After the bombings in this city's subway system last week, U.S. Secretary of State Hillary Clinton noted that we all "face the same enemy." No one -- whether in Moscow, London, Madrid or New York -- can be fully secure against acts of terrorism. In Russia, however, the problem of terrorism is arguably more difficult than in Europe or the United States. We have radical Islam right inside our borders, in the North Caucasus. There is no getting away from it: People who live in this territory are Russian citizens; its provinces are financed by the Russian federal budget. It is as though Afghanistan, with its insurgent activity, were a U.S. state within the borders of the Lower 48.
But while the challenge of terrorism cries for long-term, consistent strategy, Russia's system of heavy-handed and unaccountable governance precludes strategic thinking.
In the early 1990s, after the collapse of the Soviet Union, Boris Yeltsin's government responded to armed secessionists in Chechnya by waging a full-scale war. Russia's armed forces were undertrained and undersupplied; horrific atrocities ensued on both sides. The 1996 peace agreement was evidence of Russia's humiliating weakness: A former superpower failed to subdue its own tiny region.
"Peace" in Chechnya entailed frequent kidnappings for ransom, hostage-taking and terrorist attacks. In 1999, a Chechen force invaded the neighboring province of Dagestan, about the same time explosions of apartment buildings in three Russian cities famously took the lives of roughly 300 people.
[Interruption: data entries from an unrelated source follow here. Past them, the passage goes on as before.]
Simulation summary

Compound, Space group, Case, Theory, Remark, Result
the aqueous cleavage of the Si-O bond of SiF3-OSO2OH (a cluster model of SiO2 in sulfuric acid) by F⁻, -, "3 further explicit waters, etchant at 1 mol/L, associative path", ωB97M-V/C-PCM//B3LYP-D4, this method missed its lab check, "Gibbs energy of the reactant complex relative to the separated reactants (25 °C) -82.4 kJ/mol; Gibbs energy of the first transition state relative to the separated reactants (Si-F forms and H transfer, 25 °C) -73.8 kJ/mol; Gibbs energy of the first intermediate relative to the separated reactants (adduct, 25 °C) -112.0 kJ/mol; Gibbs energy of the second transition state relative to the separated reactants (Si-O forms and H transfer, 25 °C) -95.4 kJ/mol; Gibbs energy of the second intermediate relative to the separated reactants (adduct, 25 °C) -118.4 kJ/mol; Gibbs energy of the third intermediate relative to the separated reactants (adduct, 25 °C) -102.0 kJ/mol"
F-atom loss on electron ionization of gaseous NiHF (products: NiH⁺ + F + 2 e⁻), -, -, CCSD(T)//ωB97X-D3(BJ), not checked against measurements, thermochemical threshold energy at 0 K 12.97 eV
"aqueous conversion of [InF5(H2O)]²⁻ (octahedral, singlet) to [InF5]²⁻ (trigonal bipyramidal, singlet)", -, balanced by liquid water, LC-ωPBE-D3(BJ)/SMD//B3LYP-D4 with no outer waters, not checked against measurements, standard Gibbs energy change at 25 °C -1.1 kJ/mol
CH3/Si(111) at 1 ML coverage (one CH3 on every topmost Si), -, "etch step (*Si)3Si(CH3) + HF(g) → (*Si)2SiF(CH3) + *SiH (HF breaking the Si-Si back bond), 1.15 nm² cell", HSE06-D3(BJ)//r2SCAN+rVV10 with a CCSD(T) cluster correction, r2SCAN+rVV10 missed its lab check on barriers; a lower path may exist, activation barrier (from the adsorbed state) 2.66 eV; transition-state energy (relative to the separated reactants) 2.55 eV; reverse barrier 2.32 eV
beta-trisilicon tetranitride, -, "P substituting for N, on the N site with 3 Si neighbours at a mean 1.74 Å, net spin 1 μB at charge +1 and 0 μB at charge 0, in a metastable form at charge +1", HISS + one-dimensional multiphonon theory with HSE06 coupling, "one charge is never the lowest (negative U); one vibration describes it poorly; from an extrapolated curve; such values missed their lab check badly, and real capture can be far faster", direct multiphonon capture cross-section at 300 K (hole capture at charge 0) 9.2e-15 cm²
monoclinic (P21/c) HfO2, -, "clamped to the polar phase's (101) plane at -3% biaxial strain, in its own lowest orientation", DFT-r2SCAN, not checked against measurements; the monoclinic phase is strongly distorted, energy relative to the polar Pca21 film -26.6 meV per formula unit
low-density amorphous InGaZnO4 (5.53 g/cm³), -, "O atom (bonded to 2 Ga and 1 Zn; 3.96 Å from the defect) at interstitial H (charge -1; as H on metal; nearest metals Zn at 1.6 Å, In at 2.0 Å, Zn at 3.2 Å, Zn at 3.3 Å and In at 3.7 Å)", DFT-r2SCAN, "not checked against measurements; a learned potential made the glass; usually not the lowest form at this charge; without the cell's charged background, about 0.2 eV higher per unit of positive charge; with the core hole its sign may differ", initial-state O 1s binding-energy shift (relative to its element's mean in the defect-free film) -0.15 eV; initial-state O 1s binding-energy shift (relative to the same atom without the defect) -0.14 eV
ordinary Ga–O bond in the vicinity of the interface of amorphous Al2O3 on amorphous InGaZn4O7, -, "0.3 Å into the amorphous InGaZn4O7 from interface 1, total charge 0, reaction: Ga-O + H2 → Ga-H + H-O", r2SCAN + transition-state theory with a kT/h prefactor, one path at one site in one model; an end point may not be fully relaxed; not checked against measurements, log10 of the zero-point-corrected forward rate per second (at 125 °C) 0.9; log10 of the zero-point-corrected forward rate per second (at 400 °C) 6.0
clean Mo(110), -, "reaction [C4H10O3P]* + Mo(cht)(CO)3 → [C4H10O3P]Mo(cht)(CO)2* + CO (Mo(cht)(CO)3 = tricarbonyl(cycloheptatriene)molybdenum) at a full inhibitor layer of butylphosphonic acid (bound by BuPO3H2 → PC4H10O3* + ½ H2; 5.9 per nm²), less one molecule per cell,, 1.54 nm² cell, gas at 10 Pa", transition-state theory on rev-vdW-DF2//r2SCAN+rVV10, "not checked against measurements; a structure isn't fully relaxed; from a constrained structure, not a true saddle; the final products' energy is unknown; the reference layer relaxed to a lower form; with estimated vibrations", "log10 of the net rate per site in s⁻¹, ignoring competing reactions (150 °C) -57.9; log10 of the net rate per site in s⁻¹, ignoring competing reactions (250 °C) -47.7; log10 of the net rate per site in s⁻¹, ignoring competing reactions (350 °C) -40.7"
alpha-aluminium oxide, "R-3c, no. 167", "interstitial Pt, charge 0, atom: Pt with 3 O at 1.91 to 2.37 Å and 4 Al at 2.20 to 2.43 Å, part of the defect", DFT-r2SCAN, -, Bader charge of Pt (ground state) -0.53 e
gas-phase ion-pair formation e⁻ + TiEt → Ti⁺ + C2H5⁻ + e⁻, -, -, CCSD(T)//ωB97X-D3(BJ), not checked against measurements, thermochemical threshold energy at 0 K 9.07 eV
gas-phase ligand exchange SiH2Cl2 + Al(N(CH3)2)3 → SiHCl2N(CH3)2 + AlH(N(CH3)2)2, -, -, ωB97M-V//ωB97X-D3(BJ), not checked against measurements; a lower saddle may exist, "transition-state enthalpy at 298 K (relative to the separated reactants, singlet path, step 1 of 2) -7.3 kJ/mol"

When Vladimir Putin became president in 2000, his solution was a new war. With it came more atrocities, deeper brutalization and, in Russia at large, growing xenophobia against "those from the Caucasus." This time federal forces defeated the Chechen fighters, but terrorist attacks continued through 2004. The most horrific of these was the seizure of Beslan school where more than 330 hostages, over half of them children, were killed that September.
By the mid-2000s, secession was no longer the issue in Chechnya, but a new problem was building: Militant Islam was on the rise all over the North Caucasus. In the early '90s Islam had still been weak in this traditionally Muslim territory; adults had secular Soviet educations, and the attraction of Russian culture was still strong. But the new generation growing up in the Chechnya devastated by the Russian army, and in neighboring provinces such as Dagestan and Ingushetia, were increasingly influenced by Islamic culture and Islam, not infrequently its radical strains. Clandestine extremist groups called for jihad across the territory of Russia. Training centers for suicide bombers reportedly operate in the North Caucasus.
The Kremlin shifted tactics a few years ago, installing pro-Moscow leaders in these Muslim provinces and reducing the federal government's mission to allocating funds and occasional anti-terrorist operations. It turned a blind eye to subversive attacks, explosions, and assassinations of area police and local administrators, which have become routine in Ingushetia and Dagestan. The central government also ignored the brutal practices local leaders used against Islamic radicals and other criminal or extremist groups. As long as violence was contained within the North Caucasus, the thinking went, the bulk of Russia remained relatively safe. But last week's attacks underscore just how flawed and shortsighted this policy is.
Today, the rise of radical Islam in the North Caucasus is inevitable, especially with such forces active in many parts of the world. Russia's only strategic option is a long-term and multi-pronged government commitment to the problem. It is critical that the Russian government and the nation treat the people of the North Caucasus as their fellow countrymen -- no easy task given that today they are seen as a suspect culture or simply unwanted intruders. Other urgent needs are to improve security in Russia at large as well as to increase the efficiency of anti-terrorism practices. But these missions will be next to impossible in a country where the violent behavior of police officers makes them a threat to the people, rather than a force from which citizens can draw protection.
Strains of official rhetoric echo the language of 1999: After the infamous blasts of Moscow apartment buildings, Putin pledged to wipe out terrorists in outhouses. Now he vows "to drag them out of the sewer and into broad daylight." But large-scale use of force is not an option. As happened in the '90s, it is bound to start another vicious circle of punitive measures and extremists' efforts to exact revenge.
Reasonable calls have also been heard. President Dmitry Medvedev spoke last week about the need to create in the North Caucasus "the right kind of modern environment for education, for doing business, for overcoming cronyism . . . and, of course, for confronting corruption." But corruption plagues more than the North Caucasus; it's the texture of the Russian system of governance, which is built on political monopoly and unaccountability. Unless Russia makes systemic reforms, good intentions will not translate into stronger policies.